- [ABOUT THIS TASK]
Retype the data that follows, keeping every character the same.

- [DATA BELOW]
========================================================================

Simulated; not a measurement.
{"formula": "CaGaSi", "space_group": "P6_3/mmc", "property": "electric field gradients and quadrupole couplings", "method": {"name": "r²SCAN", "program": "dft", "known_error": "In our tests on 74 crystals, 83 quadrupole couplings of various elements lay typically 10% from the measured ones, and within 25% four times in five, though small ones can be far off."}, "notes": ["The gradients are for atoms at rest. Vzz is the tensor's principal value of largest size. A coupling is the size of eQVzz/h, for the isotope's tabulated quadrupole moment Q (Stone, IAEA, INDC(NDS)-0833, 2021). A site's number counts its element's sites in the structure's order."], "caution": "Some of these results are doubtful; see the notes after them.", "values": {"sites": {"Ca1": {"Vzz_1e21_V_per_m2": 0.67, "asymmetry": 0.0, "isotope": "43Ca", "quadrupole_coupling_size_MHz": 0.66, "highest_NQR_line_MHz": 0.141}, "Ca2": {"Vzz_1e21_V_per_m2": 1.0, "asymmetry": 0.0, "isotope": "43Ca", "quadrupole_coupling_size_MHz": 0.986, "highest_NQR_line_MHz": 0.211}, "Ga1": {"Vzz_1e21_V_per_m2": 3.49, "asymmetry": 0.0, "Vzz_axis": "along c", "isotope": "69Ga", "quadrupole_coupling_size_MHz": 14.4, "highest_NQR_line_MHz": 7.21}, "Ga2": {"Vzz_1e21_V_per_m2": 2.15, "asymmetry": 0.0, "Vzz_axis": "along c", "isotope": "69Ga", "quadrupole_coupling_size_MHz": 8.88, "highest_NQR_line_MHz": 4.44}, "Si1": {"Vzz_1e21_V_per_m2": -1.37, "asymmetry": 0.0}, "Si2": {"Vzz_1e21_V_per_m2": -0.76, "asymmetry": 0.0}}}, "structure": {"cell": {"a": 4.108, "c": 26.424}, "sites": [["Ca", "2a", 0, 0, 0], ["Ca", "4e", 0, 0, 0.1671], ["Ga", "2c", "1/3", "2/3", 0.25], ["Ga", "4f", "1/3", "2/3", 0.0915], ["Si", "2d", "1/3", "2/3", 0.75], ["Si", "4f", "1/3", "2/3", 0.5779]], "relaxed_in": "r²SCAN", "starting_structure": "a guess, made by putting other elements into another crystal's structure, and relaxing or resizing it with learned potentials"}, "ground_state": {"method": "r²SCAN", "program": "dft", "energy_above_hull_meV_per_atom": 2, "magnetic_order": "none"}, "notes_on_the_results": {"notes": ["At Ga2, a coarser mesh of k-points changes the gradient by 7%.", "By Löwdin's projections, Ga1's p orbital along the axis of Vzz holds 0.91 electrons, and the two across it 0.77 each on average; Ga2's p orbital along the axis of Vzz holds 0.93 electrons, and the two across it 0.77 each on average. These counts move charge from anions to cations, so they compare only between sites with like neighbours, and to about 0.03 electron. In our tests an imbalance of under 0.2 electron followed the gradient poorly.", "At Ca1, Ca2, Si1 and Si2, a coarser mesh of k-points may change the gradient by up to a quarter, or by 0.04 × 10²¹ V/m² where it is small."]}, "run_times": {"this_property": ["r²SCAN single point with electric field gradients (18 atoms, 768 k-points): 20 s on 16 vCPUs (Intel Xeon).", "r²SCAN single point with electric field gradients (18 atoms, 288 k-points): 43 s on 4 vCPUs (Intel Xeon).", "r²SCAN single point (18 atoms, 288 k-points): 62 s on 4 vCPUs (Intel Xeon).", "Together these used 12 vCPU-minutes."]}}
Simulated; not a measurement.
{"formula": "La6RhIr2N", "space_group": "R3", "property": "Bader charges", "method": {"name": "r²SCAN, with Bader's analysis of the density", "program": "our DFT code", "known_error": "In our tests on over 100 crystals, our DFT code's and VASP's mean charges of an element differed by 0.01 e in the median, and by about 0.3 e at most, in perchlorates, where our DFT code's match a calculation with all the electrons."}, "notes": ["Sites are numbered by element in the order of the structure's list, and are given only where an element's atoms differ by 0.05 e or more.", "A Bader charge is not an oxidation state: in a salt it's usually smaller, and in an alloy it also counts how the atoms share the space.", "Our own script averages the atoms' charges, and gives any maximum of the density on a bond between two like atoms of a non-metal or metalloid to those atoms.", "Electrons between the atoms, as in an electride, count as an atom's unless the density has a maximum there.", "The values leave out spin–orbit coupling."], "values": {"mean_charges_e": {"La": 1.28, "Rh": -1.66, "Ir": -2.11, "N": -1.82}, "charges_of_unlike_sites_e": {"La1": 1.32, "La2": 1.25, "Ir1": -2.07, "Ir2": -2.14}, "mean_basin_volumes_Å3": {"La": 26.4, "Rh": 31.4, "Ir": 36.3, "N": 17.3}}, "structure": {"cell": {"a": 7.054, "c": 19.491}, "sites": [["La", "9b", 0.0108, 0.7061, 0], ["La", "9b", 0.0348, 0.3473, 0.5055], ["Rh", "3a", 0, 0, 0.4129], ["Ir", "3a", 0, 0, 0.1026], ["Ir", "3a", 0, 0, 0.5917], ["N", "3a", 0, 0, 0.9091]], "relaxed_in": "r²SCAN", "starting_structure": "a calculated one from the Alexandria database"}, "ground_state": {"method": "r²SCAN", "program": "our DFT code", "energy_above_hull_meV_per_atom": 98, "magnetic_order": "none"}, "run_times": {"this_property": ["Our DFT code, r²SCAN single point with Bader charges (10 atoms, 7×7×7 k-mesh): 11 s on 16 vCPUs (AMD EPYC)."]}}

========================================================================

- [TASK RESULT]
Simulated; not a measurement.
{"formula": "CaGaSi", "space_group": "P6_3/mmc", "property": "electric field gradients and quadrupole couplings", "method": {"name": "r²SCAN", "program": "dft", "known_error": "In our tests on 74 crystals, 83 quadrupole couplings of various elements lay typically 10% from the measured ones, and within 25% four times in five, though small ones can be far off."}, "notes": ["The gradients are for atoms at rest. Vzz is the tensor's principal value of largest size. A coupling is the size of eQVzz/h, for the isotope's tabulated quadrupole moment Q (Stone, IAEA, INDC(NDS)-0833, 2021). A site's number counts its element's sites in the structure's order."], "caution": "Some of these results are doubtful; see the notes after them.", "values": {"sites": {"Ca1": {"Vzz_1e21_V_per_m2": 0.67, "asymmetry": 0.0, "isotope": "43Ca", "quadrupole_coupling_size_MHz": 0.66, "highest_NQR_line_MHz": 0.141}, "Ca2": {"Vzz_1e21_V_per_m2": 1.0, "asymmetry": 0.0, "isotope": "43Ca", "quadrupole_coupling_size_MHz": 0.986, "highest_NQR_line_MHz": 0.211}, "Ga1": {"Vzz_1e21_V_per_m2": 3.49, "asymmetry": 0.0, "Vzz_axis": "along c", "isotope": "69Ga", "quadrupole_coupling_size_MHz": 14.4, "highest_NQR_line_MHz": 7.21}, "Ga2": {"Vzz_1e21_V_per_m2": 2.15, "asymmetry": 0.0, "Vzz_axis": "along c", "isotope": "69Ga", "quadrupole_coupling_size_MHz": 8.88, "highest_NQR_line_MHz": 4.44}, "Si1": {"Vzz_1e21_V_per_m2": -1.37, "asymmetry": 0.0}, "Si2": {"Vzz_1e21_V_per_m2": -0.76, "asymmetry": 0.0}}}, "structure": {"cell": {"a": 4.108, "c": 26.424}, "sites": [["Ca", "2a", 0, 0, 0], ["Ca", "4e", 0, 0, 0.1671], ["Ga", "2c", "1/3", "2/3", 0.25], ["Ga", "4f", "1/3", "2/3", 0.0915], ["Si", "2d", "1/3", "2/3", 0.75], ["Si", "4f", "1/3", "2/3", 0.5779]], "relaxed_in": "r²SCAN", "starting_structure": "a guess, made by putting other elements into another crystal's structure, and relaxing or resizing it with learned potentials"}, "ground_state": {"method": "r²SCAN", "program": "dft", "energy_above_hull_meV_per_atom": 2, "magnetic_order": "none"}, "notes_on_the_results": {"notes": ["At Ga2, a coarser mesh of k-points changes the gradient by 7%.", "By Löwdin's projections, Ga1's p orbital along the axis of Vzz holds 0.91 electrons, and the two across it 0.77 each on average; Ga2's p orbital along the axis of Vzz holds 0.93 electrons, and the two across it 0.77 each on average. These counts move charge from anions to cations, so they compare only between sites with like neighbours, and to about 0.03 electron. In our tests an imbalance of under 0.2 electron followed the gradient poorly.", "At Ca1, Ca2, Si1 and Si2, a coarser mesh of k-points may change the gradient by up to a quarter, or by 0.04 × 10²¹ V/m² where it is small."]}, "run_times": {"this_property": ["r²SCAN single point with electric field gradients (18 atoms, 768 k-points): 20 s on 16 vCPUs (Intel Xeon).", "r²SCAN single point with electric field gradients (18 atoms, 288 k-points): 43 s on 4 vCPUs (Intel Xeon).", "r²SCAN single point (18 atoms, 288 k-points): 62 s on 4 vCPUs (Intel Xeon).", "Together these used 12 vCPU-minutes."]}}
Simulated; not a measurement.
{"formula": "La6RhIr2N", "space_group": "R3", "property": "Bader charges", "method": {"name": "r²SCAN, with Bader's analysis of the density", "program": "our DFT code", "known_error": "In our tests on over 100 crystals, our DFT code's and VASP's mean charges of an element differed by 0.01 e in the median, and by about 0.3 e at most, in perchlorates, where our DFT code's match a calculation with all the electrons."}, "notes": ["Sites are numbered by element in the order of the structure's list, and are given only where an element's atoms differ by 0.05 e or more.", "A Bader charge is not an oxidation state: in a salt it's usually smaller, and in an alloy it also counts how the atoms share the space.", "Our own script averages the atoms' charges, and gives any maximum of the density on a bond between two like atoms of a non-metal or metalloid to those atoms.", "Electrons between the atoms, as in an electride, count as an atom's unless the density has a maximum there.", "The values leave out spin–orbit coupling."], "values": {"mean_charges_e": {"La": 1.28, "Rh": -1.66, "Ir": -2.11, "N": -1.82}, "charges_of_unlike_sites_e": {"La1": 1.32, "La2": 1.25, "Ir1": -2.07, "Ir2": -2.14}, "mean_basin_volumes_Å3": {"La": 26.4, "Rh": 31.4, "Ir": 36.3, "N": 17.3}}, "structure": {"cell": {"a": 7.054, "c": 19.491}, "sites": [["La", "9b", 0.0108, 0.7061, 0], ["La", "9b", 0.0348, 0.3473, 0.5055], ["Rh", "3a", 0, 0, 0.4129], ["Ir", "3a", 0, 0, 0.1026], ["Ir", "3a", 0, 0, 0.5917], ["N", "3a", 0, 0, 0.9091]], "relaxed_in": "r²SCAN", "starting_structure": "a calculated one from the Alexandria database"}, "ground_state": {"method": "r²SCAN", "program": "our DFT code", "energy_above_hull_meV_per_atom": 98, "magnetic_order": "none"}, "run_times": {"this_property": ["Our DFT code, r²SCAN single point with Bader charges (10 atoms, 7×7×7 k-mesh): 11 s on 16 vCPUs (AMD EPYC)."]}}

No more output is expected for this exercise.